The version of John Coltrane’s A Love Supreme that we all know—recorded in Rudy Van Gelder’s Englewood Cliffs, New Jersey, studio on December 9, 1964 and released by Impulse! Records in January 1965—stands as a pinnacle both of the saxophonist/composer’s work and of the jazz genre. Its hallowed status and its mystique have been at least slightly strengthened by the fact that there are so few other versions. Alternate takes of album tracks from the December 9 quartet session have found their way out over the years, as have sextet renditions of the opening track, “Acknowledgement,” recorded the following day. In 2002, the one then-known live recording of A Love Supreme, from a July 1965 festival performance in Antibes, France, was released officially. But that’s been it. Until now.

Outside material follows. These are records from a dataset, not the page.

First-principles data

crystal  space group  case  functional  result  lab value
monoclinic V₄Ni  No. 12  (001)-plane biaxial strain: +1.5%  r2SCAN meta-GGA  lattice constant a 12.17 Å; lattice constant b 4.346 Å; lattice constant c 2.431 Å; density 6.831 g/cm³; mean distance to the nearest neighbour 2.431 Å; shortest distance from Ni to its first shell of neighbours 2.431 Å  -
o-HfO₂  No. 29  at 10 GPa  r2SCAN meta-GGA  lattice constant a 5.158 Å; lattice constant b 4.947 Å; lattice constant c 4.961 Å; density 11.04 g/cm³; mean distance to the nearest neighbour 2.034 Å; shortest distance from Hf to its first shell of neighbours 2.007 Å  HfO2 (phase not stated) at ambient pressure: density 10.2 g/cm³
In3AlAs2Sb2  Cmm2  -  HSE06 hybrid DFT  lattice constant a 8.775 Å; lattice constant b 8.821 Å; lattice constant c 6.227 Å; density 5.270 g/cm³; mean distance to the nearest neighbour 2.614 Å; mean distance from Sb to its 4 nearest neighbours 2.758 Å  -
CsCl-type RbH  -  -  HSE06 hybrid DFT  lattice constant a 3.595 Å; density 3.092 g/cm³; mean distance to the nearest neighbour 3.113 Å  RbH (Fm-3m): density 2.59 g/cm³ (298 K)
monoclinic Cd₃Hg₃Se₂Te₄  No. 8  uniaxially strained by +2.4% along [010]  r2SCAN meta-GGA  lattice constant a 16.71 Å; lattice constant b 4.657 Å; lattice constant c 10.71 Å; density 6.661 g/cm³; mean distance to the nearest neighbour 2.748 Å; shortest distance from Se to its first shell of neighbours 2.663 Å  -
tetragonal TaPd₂Al  No. 123  (001)-plane biaxial strain: +1%  r2SCAN meta-GGA  lattice constant a 2.915 Å; lattice constant c 7.140 Å; density 11.52 g/cm³; mean distance to the nearest neighbour 2.664 Å; shortest distance from Al to its first shell of neighbours 2.598 Å; longest distance from Al to its first shell of neighbours 2.915 Å  -
LuOs2Si2  I4/mmm  -  DFT (PBEsol)  lattice constant a 4.112 Å; lattice constant c 9.529 Å; density 12.61 g/cm³; mean distance to the nearest neighbour 2.528 Å; mean distance from Lu to its 16 nearest neighbours 3.145 Å  a = 4.12, c = 9.573 Å
Sr3PbO4  Amm2  -  HSE06 hybrid DFT  lattice constant a 5.132 Å; lattice constant b 7.408 Å; lattice constant c 7.315 Å; density 6.377 g/cm³; mean distance to the nearest neighbour 2.447 Å  -
hexagonal MgMoN₂  No. 194  -  r2SCAN meta-GGA  lattice constant a 2.911 Å; lattice constant c 10.52 Å; density 6.379 g/cm³; mean distance to the nearest neighbour 2.127 Å; shortest distance from Mo to its first shell of neighbours 2.120 Å; longest distance from Mo to its first shell of neighbours 2.120 Å  a = 2.924 Å (powder XRD)
cubic NbFeSb  No. 216  -  r2SCAN meta-GGA  lattice constant a 5.923 Å; density 8.647 g/cm³; mean distance to the nearest neighbour 2.565 Å; shortest distance from Nb to its first shell of neighbours 2.565 Å; longest distance from Nb to its first shell of neighbours 2.565 Å  a = 5.95 Å (half-Heusler, ceramic)
BaS3  Aea2  -  r2SCAN meta-GGA  lattice constant a 7.044 Å; lattice constant b 8.632 Å; lattice constant c 7.529 Å; density 3.388 g/cm³; mean distance to the nearest neighbour 2.343 Å; shortest distance from Ba to its first shell of neighbours 3.137 Å  BaS3 (P-421m): density 3.94 g/cm³
HgAs2O6  P-31m  -  DFT (PBEsol)  lattice constant a 4.907 Å; lattice constant c 5.009 Å; density 7.097 g/cm³; mean distance to the nearest neighbour 1.911 Å  a = 4.84, c = 4.98 Å (PbSb2O6 type)
Zr4PtNi  P4/mmm  -  r2SCAN meta-GGA  lattice constant a 3.299 Å; lattice constant c 10.63 Å; density 8.883 g/cm³; mean distance to the nearest neighbour 2.846 Å; mean distance from Ni to its 8 nearest neighbours 2.814 Å  -
rhombohedral MgCd₂ZnSe₄  No. 160  -  r2SCAN meta-GGA  lattice constant a 4.217 Å; lattice constant c 41.51 Å; density 4.912 g/cm³; mean distance to the nearest neighbour 2.557 Å  -
rhombohedral Mo₂Si₃C₅  No. 160  (0001)-plane biaxial strain: +1%  r2SCAN meta-GGA  lattice constant a 3.139 Å; lattice constant c 40.22 Å; density 4.880 g/cm³; mean distance to the nearest neighbour 1.932 Å; shortest distance from C to its first shell of neighbours 1.897 Å; longest distance from C to its first shell of neighbours 2.117 Å  -
rhombohedral Li₃TaSSe₃  No. 160  -  r2SCAN meta-GGA  lattice constant a 8.671 Å; lattice constant c 11.06 Å; density 3.256 g/cm³; mean distance to the nearest neighbour 2.401 Å; mean distance from Li to its 4 nearest neighbours 2.603 Å  -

Coltrane scholars had long been aware that A Love Supreme was played live in its entirety on at least one other occasion, on October 2, 1965, during a weeklong residency at the Penthouse in Seattle. What wasn’t known—or had been forgotten—was that Joe Brazil, a Seattle-based saxophonist, educator, and good friend of Coltrane’s, had recorded this performance using the club’s house gear: two microphones and an Ampex reel-to-reel tape machine. After the show, Brazil took the tapes and stored them in his personal archive, where they remained for the next five decades. Their existence was only discovered well after Brazil’s death in 2008.
On October 8, we can all finally get to hear what was in Brazil’s vault, when Impulse! releases A Love Supreme: Live in Seattle. Unlike the Antibes performance, which featured Coltrane in his standard quartet setting with McCoy Tyner, Jimmy Garrison, and Elvin Jones, the Seattle version expands the group to include tenor saxophonist Pharoah Sanders, alto saxophonist Carlos Ward, and second bassist Donald “Rafael” Garrett. Its closing piece, “Psalm,” can now be heard in part online via WBGO.org.
As time has passed, it’s become tempting to think that Coltrane’s reluctance to perform A Love Supreme live was in some ways an acknowledgement (pardon the unintended pun) of the studio album as an unbeatable document of the piece. It also may have been a reflection of his unwillingness to rest on his laurels; he’d gotten that music out and it was time to move on. But listening to the rather muted, uncertain crowd reaction at the end of this recording is a reminder that audience response could have been another consideration. In 1965, after all, this was fresh material. Most listeners hadn’t studied it the way jazz fans now have for more than half a century. And Coltrane’s playing was already heavy enough on tunes that everyone recognized; to present a new four-part, nearly hour-long suite on top of that might have been viewed as a bridge too far. (The Antibes experience from that summer could be instructive here: Coltrane’s quartet performed A Love Supreme in its entirety on July 26, then returned the next day at the request of the festival to play material that more listeners were familiar with, including “Naima” and “My Favorite Things.”)
In any case, it’s our great fortune, after all these years, to hear a new take—to our ears, at least—on a canonical work by the master who created it.